Friday, January 3, 2014

Interesting Times (Part III)

The following is the third segment of my 2013 Heyburn Lecture, delivered last month at Milton Academy in Milton, Massachusetts. Previous segment below (after the Christmas post); a final post will follow.

Here in the twenty-first century, it’s more apparent than ever before that the frontiers secured by the Second World War are under pressure. In some places – places that are not obvious from the vantage point of this beautiful campus, they’re actually collapsing. If you read political journalism, this is something you’re told all the time. There’s talk of debt, decaying roads and bridges, and foreign competition, whether commercial or military. Closer to home, it’s something you hear in terms of how challenging it is to get into a good college, how hard it is to afford any college, and how difficult getting a job with health insurance is (government-provided health care was a possible fork in the road the nation did not take after the Second World War).
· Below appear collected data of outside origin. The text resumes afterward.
Q: What does GW (G0W0@PBEsol) give for In₃Al₂P₄Sb [Cm]?
A: The calculated smallest direct gap is 1.386 eV.

Task: estimate the DFT (PBE) result for the tantalum niobium oxide Ta₃NbO₁₀ [Pm] (+1% uniaxial deformation along [010], cell otherwise fixed).
Answer: calculated smallest direct gap 2.186 eV

Q: What does DFT (PBEsol) give for Mg3Zn4O7 [Imm2] (+2.25% shear strain between [010] and [100])?
A: The calculated smallest direct gap is 1.570 eV.

When BaTiO3 (P4mm) is measured, the smallest direct gap is 3.05 eV (298 K, optical absorption).
Task: estimate the DFT (PBEsol) result for rhombohedral BaTiO3 [R3m].
Answer: calculated smallest direct gap 2.647 eV

Q: What does PBE+D3(BJ) give for the magnesium cadmium oxide Mg₄CdO₅ [I4/m] (with the lattice vectors of Mg₄ZnO₅)?
A: The calculated smallest direct gap is 3.588 eV.

Task: estimate the r2SCAN+rVV10 result for 2H-YCuO₂ [P6₃/mmc] (external pressure of 9 GPa).
Answer: calculated smallest direct gap 3.027 eV

Q: What does HSE06+D3(BJ) give for the hafnium titanium oxide HfTiO₄ [P-4m2] (with the lattice vectors of HfZrO₄)?
A: The calculated smallest direct gap is 3.773 eV.

Q: What does DFT (PBE) give for the scandium aluminum oxide ScAl₃O₆ [Cm] ((100) in-plane biaxial strain of +0.5%)?
A: The calculated smallest direct gap is 4.358 eV.

Task: estimate the r2SCAN meta-GGA result for the indium gallium aluminum nitride In₄GaAlN₆ [Cm].
Answer: calculated smallest direct gap 0.622 eV

Task: estimate the HSE06@PBE result for Sn₃GeO₈ [Cmmm].
Answer: calculated smallest direct gap 2.325 eV

Q: What does DFT (PBEsol) give for ZnSc₂GeO₆ [I4/m] (with the lattice vectors of ZnGa₂GeO₆)?
A: The calculated smallest direct gap is 2.651 eV.

In experiments on GeO2 (P42/mnm), the band gap is 4.68 eV (rutile, 10 K, optical absorption).
Q: What does GW (G0W0@PBE) give for rutile GeO2 [P42/mnm]?
A: The calculated smallest direct gap is 3.631 eV.

Task: estimate the DFT (PBEsol) result for CoCO3 [R-3c] (+1.5% uniaxial strain along [0001]).
Answer: calculated smallest direct gap 0.365 eV

Experimentally, RbBr (Fm-3m) has a band gap of 7.4 eV (rocksalt).
Q: What does PBE+D3(BJ) give for B1 RbBr?
A: The calculated smallest direct gap is 4.432 eV.

Q: What does GW (G0W0@PBE) give for AlB₂N₃ [Cm] (+1% uniaxial deformation along [001])?
A: The calculated smallest direct gap is 4.741 eV.

Measurements on Cs2O (R-3m) find a smallest direct gap of 2.2 eV (powder, 4.2 K, optical absorption).
Q: What does DFT (PBE) give for anti-CdCl2-type Cs2O [R-3m]?
A: The calculated smallest direct gap is 1.509 eV.

Task: estimate the HSE06@PBE result for Ga₈Se₇S [P3m1] ((0001) in-plane biaxial strain of +1%).
Answer: calculated smallest direct gap 1.282 eV

Q: What does HSE03 give for Cd6S3Se2Te [P3m1]?
A: The calculated smallest direct gap is 0.482 eV.

Q: What does DFT (PBEsol) give for Mg₂GeSiO₆ [R3] ((0001) in-plane biaxial strain of +1%)?
A: The calculated smallest direct gap is 4.435 eV.

Task: estimate the r2SCAN meta-GGA result for stannite-type CuZn₂GaS₄ (-1% uniaxial deformation along [001]).
Answer: calculated smallest direct gap 1.751 eV

Task: estimate the HSE06 hybrid DFT result for the magnesium zinc oxide Mg₃ZnO₄ [Pm-3m].
Answer: calculated smallest direct gap 4.939 eV

In the lab, Mo0.25W0.75S2 (alloy, P63/mmc) shows a band gap of 2.27 eV (1 layer, 300 K, scanning tunnelling spectroscopy).
Task: estimate the r2SCAN+rVV10 result for the tungsten molybdenum sulfide W₃MoS₈ [P-6m2].
Answer: calculated smallest direct gap 1.548 eV

Measurements on InGaS3 (P61) find a band gap of 2.73 eV (imaging spectroscopic ellipsometry).
Q: What does vdW-DF-cx give for the indium gallium sulfide InGaS₃ [R32]?
A: The calculated smallest direct gap is 0.623 eV.

Task: estimate the GW (G0W0@PBE) result for the yttrium scandium indium nitride YScIn₂N₄ [Cm] (under +4.5% shear between [001] and [010]).
Answer: calculated smallest direct gap 1.710 eV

Your country used to be the world’s leader with technology; now it seems that that the airports or web connections are better abroad. You still think of your popular culture as a global trendsetter, and yet there are movies and shows with huge global audiences of which you know nothing.
One of the most obvious signs of this fraying – a sign that often becomes apparent overstretched empires begin to contract – is inequality. As those with privilege and power lose faith in their governing institutions (or, alternately, manage to wriggle free of its reach and create exceptions for themselves, which is another side of the same coin), the gap between haves and have-nots grows wider. Taxes are for suckers; it becomes more realistic to fend for yourself, which may mean buying your security privately rather than relying on communal resources. Governance becomes more difficult, and the appeal of leaders promising to slice through the ambiguities becomes ever more seductive. The seeds of dictatorship are sown in the soil of gridlock.
All this has been happening for a long time: people were saying such things back when your parents were children. Economists have been telling tell us for decades that the value of paychecks have been retreating and the price of things like fuel – and the cost of its consumption on our environment – have been rising. And yet in many respects, concerns about decline were premature then, and, at least for the moment, they seem premature now, because whatever the tremors you may be feeling or seeing, there doesn’t seem to be any large-scale changes you can easily see. And for the moment, at least, you’ve got a college degree in front of you. Your immediate horizon is what will happen in the next four or five years. And since there’s no obvious sign the world will implode before then, the smartest thing is to do is act as if things will pretty much go on as they have before.
Of course you know nothing lasts forever. But in your heart you can’t quite believe that things will be fundamentally different in the foreseeable future. The rhythms of everyday life – of work and school, of getting and spending, of trying to figure out what you want so you can go chase after it, because as an American the legitimacy of chasing after dreams is your birthright, even if you happen to have been born someplace else – have not changed fundamentally in generations. Yes, of course, there are collective setbacks: bad economic times, natural disasters, moments of political uncertainty like a government shutdown or a looming debt ceiling. But the expectation, and, to a great extent, the reality, is that things return to normal, however boring, unfair or reassuring normal may be.
But, in the hope it may be of some value to you, I’m going to make the educated guess that times will be getting more interesting. Not immediately, and not in ways I or anyone else can easily foresee. But it defies every notion of history that its elusive but nevertheless real rhythms can be entirely defied. Nothing is permanent, least of all stability.
This is not meant to be a prescription for doom. For all you or I know, you will be in a position to prosper from instability (or, to use a word much-beloved by some businesspeople, “disruption”). You’ll have a skill – a language, a trade, a personal trait – you can exploit to good effect. Or you’ll find a literal or figurative haven in which to ride out any storm. Or maybe you’ll just enjoy the excitement; there are always people (typically young men) who do. In any case, storms don’t arrive or move with uniformity. They’re hard to predict, and historians have never been noted for their power to forecast the future.
Given all this, you may well wonder just how it is I can be of any use to you. I make some maddeningly vague assertion that times will change, and an equally vague assertion that you may or may not prosper amid that change. What makes my suggestion all the more implausible is that I’m telling you that history – of all things! – will be useful to you. Not some technical skill. Or some techniques for dealing with people more effectively. But knowledge about things that have already happened: that will be valuable.